Under the accord, Greece has to come up with a precise list of reforms for the next four months, which will be evaluated by experts from the European Commission, the European Central Bank (ECB) and the International Monetary Fund, Eurogroup chief Jeroen Dijsselbloem said after the meeting.

The result of this first review will be communicated also by phone and if it is positive, national parliaments will approve the 4-month extension of the €240 billion bailout which otherwise would have terminated on 28 February.

During these four months, Greece is due to start talks with international creditors on a third bailout, with "clarity expected" on the issue before the extension runs out.

In order to achieve the deal, Tsipras yielded to all German demands - including that a €10.8 billion tranche be repatriated to the EU bailout fund in Luxembourg and only used if banks in Greece request it for recapitalising of their balance sheets.

The money's availability will however be extended for another four months, along with the overall bailout programme.

Greece also pledged not to undertake any unilateral measures or reforms that would compromise the budgetary calculations Athens needs to stick to in order to get the bailout money.

But in a press conference after the meeting, Varoufakis said the plan to raise the minimum wage - announced by his prime minister - is not off the table "after June", giving Ireland as an example of a country which managed to negotiate this with its creditors.

Varoufakis also responded to criticism from the Baltic states and Slovakia, where the minimum wage is currently lower than in Greece, saying that prices are higher in his country and that they were kept high by market-dominant oligopolies, despite revenues going down.

He said the fact that the €10.8 billion remains available for Greek banks - which have seen massive capital flight in the past few weeks - should "put an end to the fear and the scaremongering".

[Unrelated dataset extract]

First-principles data

With DFT (r2SCAN), we obtain for the (010) surface plane of LaRuSi2 (lanthanum ruthenium silicide) in P21/m (10.2 Å film) a density of states within about 0.2 eV of the Fermi level of 0.447 states/eV per atom. With hybrid DFT (HSE06), we obtain for neutral Hf on the Zr site in HfZrNb2N4 (hafnium zirconium niobium nitride) in P-6m2 (32-atom cell) a density of states within about 0.4 eV of the Fermi level of 0.299 states/eV per atom. With DFT (r2SCAN), we obtain for Zn on the Al site in Ca-Mg-Pt-Al compound CaMgPt2Al2 in P-3m1 (1 in 12) (remark: doubtful) a density of states within about 0.4 eV of the Fermi level of 0.367 states/eV per atom. Calculations on Cd on the Sr site in tetragonal strontium hafnate in I4/mcm (1 in 8) with DFT (r2SCAN) (remark: doubtful: the cell's symmetry or starting geometry may have kept it from a lower structure) yield a substitution energy of 4.92 eV. Calculations on neutral interstitial H in Y-Pd compound Y3Pd2 in R-3 (30-atom cell, Y-rich) with DFT (r2SCAN) yield a formation energy of -0.89 eV. With hybrid DFT (HSE06), we obtain for the (10-11) surface of W7Co6 in R-3m (12.2 Å film) a work function of 4.69 eV. With DFT (PBEsol), we obtain for Hf on the Zr site in Zr-Pd-Ni-In compound Zr2PdNi3In2 in P-4m2 (1 in 8) a substitution energy of 0.05 eV. Calculations on the (100) surface of Ir3Zn in Imm2 (6.8 Å film) with DFT (PBEsol) yield a density of states within about 0.2 eV of the Fermi level of 1.111 states/eV per atom. Calculations on LaIr2O6 (lanthanum iridium oxide) in P-31m with DFT (r2SCAN) yield a lattice constant a of 5.284 Å, a lattice constant c of 5.103 Å, a density of 8.334 g/cm³, a mean distance to the nearest neighbour of 2.042 Å and a mean distance from Ir to its 6 nearest neighbours of 1.992 Å. With hybrid DFT (HSE06), we obtain for a neutral Zr vacancy in Zr2MoB6 in P6/mmm (27-atom cell) a density of states within about 0.4 eV of the Fermi level of 0.221 states/eV per atom. With DFT (PBEsol), we obtain for Ir6CoGa5 in Immm a net magnetic moment of 0.20 μB per atom. Calculations on Hg on the Al site in AlNbO4 (aluminum niobate) in I41md (1 in 6) with hybrid DFT (HSE06) (remark: doubtful: a missing or small moment may come from starting with too little spin, or none) yield a calculated gap between filled and empty levels of 0.000 eV. With revM06, we obtain for Ga on the Cu site (site 1 of 2) in kesterite Cu2ZnGeTe4 (1 in 10) (remark: doubtful) a calculated widest gap near the Fermi level of 1.146 eV and a calculated gap between filled and empty levels of 1.146 eV. With hybrid DFT (HSE06), we obtain for Ag2SnGeBr6 in R3 a calculated widest gap near the Fermi level of 3.463 eV and a calculated gap between filled and empty levels of 3.463 eV. With M06-SX, we obtain for Ga2GeSe in I-42d a calculated band gap of 1.42 eV. With PET-OMAD-S (machine-learned potential), we obtain for CdHgMg4S4Se2 in Pm a shear modulus (Hill average) of 15.69 GPa, a Young's modulus (Hill average) of 42.84 GPa, a highest zone-centre vibration of the computed cell of 333.8 cm⁻¹, an energy of mixing from HgMg2S2Se and CdMg2S2Se in the R3m structure of 0.353 meV/atom, a Poisson's ratio (Hill average) of 0.365 and a longitudinal speed of sound in a polycrystal of 4.330 km/s.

EUobserver understands that at one point, ECB chief Mario Draghi told Tsipras that capital controls will be imposed in the absence of a deal.

According to ECB sources, this danger has now been averted.

"After the decision of the Eurogroup, there is no need for capital controls. Capital controls are out of question," an ECB source said.

The only mild concession Greece has obtained so far is for its budget surplus target for 2015 to be possibly lowered by taking into consideration that the economic situation this year was worse than expected.

But EU economics commissioner Pierre Moscovici said this assessment will be made "in line with EU rules", at the end of the year, rather than be considered on Monday when Greece has to submit the reforms list.

German finance minister Wolfgang Schaeuble said in 2015 "there may be a little less surplus", but overall, Greece has to stick to the "debt sustainability assessment" which foresees how much budgetary surplus Greece has to adhere.

Schaeuble said the agreement was a "positive step" after three "difficult Eurogroup meetings."

"What is crucial is that Greece is sticking to completing the conditions under current programme and that money will be disbursed only after the successful review of the measures," he said.